Buffistas Building a Better Board
Do you have problems, concerns or recommendations about the technical side of the Phoenix? Air them here. Compliments also welcome.
To-do list
This is a "maybe it's just me" thing, but when I do Threadsuck, it takes over my whole browser, in fact makes it very hard to do anything on my computer, until it downloads the whole thing.
And my issue is, if the thing I wanted was available via a link, rather than a form submission, then I could use the Alt-Click option -- to "download to disk" rather than the "load in browser window, then save" which is what my browser so obviously hates (reading 1.5 MB web pages!).
So, I'm all about the reverse engineering.
I can figure out from the form, that the link to download Bureau from 5007 onward would implicitly be something like [link] something ]&thread_id=25&beg_post=5007&stage=submitted&keep_unread=1
But, that doesn't work. It gives me that "Fatal Error" page.
Am I causing big problems by doing this?
This is a "maybe it's just me" thing, but when I do Threadsuck, it takes over my whole browser, in fact makes it very hard to do anything on my computer, until it downloads the whole thing.
Not just you, but also not just this board. The threadsuck is a 5+MB HTML page, and Mozilla does seem to choke on it a bit for me.
I got Natter 1 threadsucked this afternoon. It took about three hours. The threadsuck itself didn't take very long, but being a perfectionist, I went through the original thread fixing all the instances of superlong URLs and superextended-hyphenated-word-sequences, so that anybody who read the threadsuck wouldn't have to side-scroll each and every one of ten thousand posts. The URLs are easy enough to find, because you can search on "http", but those frelling hyphenations are driving this archivist bonkers.
Also, I'm out of town for a week starting Saturday, so I don't know how much I'll have done by then, if that's an issue.
those frelling hyphenations are driving this archivist bonkers
What app is it you're using to search, and can it use regexes?
Because I have a regex for multiple-hyphenated phrases right here, AIFG!
Or, of course, he said coming back from the coffee machine, a regex for "any phrase over 50 chars not containing whitespace gets a linebreak at char 51" would be easy.
I was hoping you'd say something like that.
Right now I'm just doing it in a browser window.

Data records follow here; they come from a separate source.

Trigonal MgYPt2Al2 from first principles

MgYPt2Al2 was derived from MgLaPt2Al2 (P-3m1) by replacing La by Y.

The geometry is from r2SCAN (our DFT code, 500 eV cutoff) under symmetry constraints. Values from PBEsol (our DFT code) follow a separate relaxation.

Computing times, on virtual CPUs of a shared AMD EPYC server
Method | k-points | One run
r2SCAN (our DFT code) | 9×9×5 | 24 s on 1 CPU
PBEsol (our DFT code) | 9×9×5 | 25 s on 1 CPU
r2SCAN+rVV10 (VASP) | 9×9×5 | not given
mBEEF (VASP) | 9×9×5 | not given
HSE06 (our DFT code) | 7×7×4 | 44 s on 2 CPUs
HSE12s+SOC (our DFT code) | 7×7×4 | 1.9 min on 8 CPUs
One run is the wall time to compute the 6-atom cell from scratch, at fixed geometry with those k-points, plus any analysis of its bands, orbitals and charges, which differs between methods.

The plasma energy is the unscreened one, from the bands' slopes on the Fermi surface, which was sampled on a fine grid of its own, and not on the k-mesh. It is not the plasmon's energy, which is shifted by transitions between bands. Among metals that have been measured, Drude fits to optical data mostly come within 10% of such values for simple and noble metals. They are up to about 40% lower for transition metals and their compounds, and lower still for strongly correlated ones. The mean over directions is a root mean square. Spin-orbit coupling can matter with Pt: in tests on metals with 5d elements, it lowered the plasma energy by 5% typically and 17% at most. The product ρλ of resistivity and mean free path follows from the Fermi surface alone, which was sampled on a fine grid of its own, and not on the k-mesh. It assumes one mean free path λ for all electrons, and gives neither ρ nor λ by itself. The smaller it is, the less resistivity a thin film's or wire's surfaces add. As a guide to real films it is rough: among metals that have been measured, fits to resistivity against thickness match it for some, and are larger for most, at times tenfold. The mean over directions is a harmonic one. Spin-orbit coupling can matter with Pt: in tests on W and Pt, it raised ρλ by 10 to 25%.

{"space_group": "P-3m1 (No. 164)", "abc_angstrom": [4.391, 4.391, 6.54], "angles": [90, 90, 120], "sites": [["Mg", "1b", 0, 0, 0.5], ["Al", "2d", 0.6667, 0.3333, 0.3094], ["Y", "1a", 0, 0, 0], ["Pt", "2d", 0.3333, 0.6667, 0.2817]]}

Property | Method and value
Formation energy (eV/atom) | r2SCAN gives −1.053, PBEsol gives −0.959
Volume per atom (Å³) | r2SCAN gives 18.20, PBEsol gives 17.83
Drude plasma energy (mean over directions), in eV | r2SCAN gives 5.84, PBEsol gives 5.69
Resistivity times mean free path, ρλ (mean over directions), in 10⁻¹⁶ Ω m² | r2SCAN gives 11.0, PBEsol gives 11.0

It has no band gap in r2SCAN. It has none in HSE06 or HSE12s+SOC either.

At 0 K, PBEsol finds an imaginary vibration in a supercell of 192 atoms, which may only come from too few k-points, though PBEsol in the program VASP finds no imaginary vibration at the zone centre.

I set my preferences to download, say, a thousand posts at a time, then if my horizontal scroll bar appears, I search through that batch of posts in smaller chunks until I find the offending hyphenations. What I need to know is not only what long hyphenations there are, but also what post they're in so I can edit them.
Or, of course, he said coming back from the coffee machine, a regex for "any phrase over 50 chars not containing whitespace gets a linebreak at char 51" would be easy.

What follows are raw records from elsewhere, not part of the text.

Crystal record: C4H12Br4FeN (F-43m)

This crystal was built from C4H12Br4FeP (F-43m) by replacing P by N.

VASP relaxed the cell in HSE06+D3, with PBE PAW potentials (H, C, N, Fe, Br), a 520 eV cutoff, Gaussian smearing of 0.02 eV, 25% exact exchange screened at 0.2 1/Å, and energies, forces and stresses corrected to twice the k-points along each axis by r2SCAN's change. A copy was also relaxed with r2SCAN+D3(BJ) (our DFT code).

Computing times, on virtual CPUs of a shared AMD EPYC server
Method | k-points | One run
HSE06+D3 (VASP) | 2×2×2 | not given
r2SCAN+D3(BJ) (our DFT code) | 4×4×4 | 75 s on 1 CPU
DD-RSH-CAM (VASP) | 2×2×2 | not given
One run is the wall time to compute the 22-atom cell from scratch, at fixed geometry with those k-points, plus any analysis of its bands, orbitals and charges, which differs between methods. One run of DD-RSH-CAM (VASP) leaves out the run for its permittivity. Semilocal runs correct the energies, forces and stresses of HSE06+D3 (VASP) for a coarse k-mesh, and a single run's time leaves them out.

The formation energy's elemental references include the Br2 molecule and diamond-cubic C. HSE06+D3 (VASP): In tests on layered crystals, this functional mostly had a layer's own lattice within 1%, but put the layers 2 to 3% too far apart. The HSE06+D3 k-mesh is coarse, which can put its gap about 0.05 eV off. The spins were started parallel, and another order may lie lower.

data_C4H12Br4FeN
_symmetry_space_group_name_H-M 'F-43m'
_symmetry_Int_Tables_number 216
_cell_length_a 11.083
_cell_length_b 11.083
_cell_length_c 11.083
_cell_angle_alpha 90
_cell_angle_beta 90
_cell_angle_gamma 90
loop_
_atom_site_label
_atom_site_fract_x
_atom_site_fract_y
_atom_site_fract_z
H1 0.1163 0.1163 0.2697
C1 0.1724 0.1724 0.3276
N1 0.25 0.25 0.25
Fe1 0.25 0.25 0.75
Br1 0.1279 0.1279 0.8721

Method | Band gap (eV) | Formation energy (eV/atom) | Spin moment per atom (μB) | Volume per atom (Å³)
HSE06+D3 | 3.20 | n/a | 0.23 | 15.47
r2SCAN+D3(BJ) | 1.87 | −0.417 | 0.23 | 15.00

In HSE06+D3 the valence edge is mainly Br p; the conduction edge is mainly Fe d. The hybrid DD-RSH-CAM in the program VASP disagrees on the band gap, giving 6.02 eV. Local-orbital LDA in the program SIESTA disagrees on the band gap, giving 0.96 eV. PBEsol+DMFT in the program w2dynamics has no result, as it moved more charge than its fixed density allows.

At 0 K, rVV10 in our DFT code finds no imaginary vibration at the zone centre.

Yeah, it's not always hyphenations, sometimes youjustgetwordsstrungtogetheryouknow?
I have Perl, not sure what other programs I have that would be suitable.
edit: And editing by hand is fine, because there aren't that many instances (15-20), and that way you can place the break where it makes sense.
I have Perl, not sure what other programs I have that would be suitable.
Obviously Perl would do it, but Homesite and Dreamweaver have regex support. Then there are things like Ultra-edit and whatever.
With Perl you can do it with a quick oneliner, using the -i flag.
Let me play just a little...
I'll trying and find my copy of homesite and see what the syntax is.
But, here's something you could try. From the commandline, doing this:
perl -p -i.bak -e 's/(\\S{50})/$1n/' longstrings.txt
will put a linebreak after the fiftieth character of any line of longstrings.txt which contains fifty non-whitespace characters without a break.
Of course it won't wrap it neatly at the nearest hyphen, and it doesn't fix lines with more than 100 chars in a row, (run it twice!) but it's better than nothing.
Oh and it makes a backup file of course, called longstrings.txt.bak -- Perl, is there anything it
can't
do?
The code for "a pattern of fifty non-spaces in a row" in Homesite is the very beautiful:
([^[:space:]]{50})
so if you choose "extended Replace", check the Regular Expressions box then replace the above code with
\\1
followed by a return, that will hard-wrap, in a rather brutal way, all 50-character strings, putting a line break after char 50.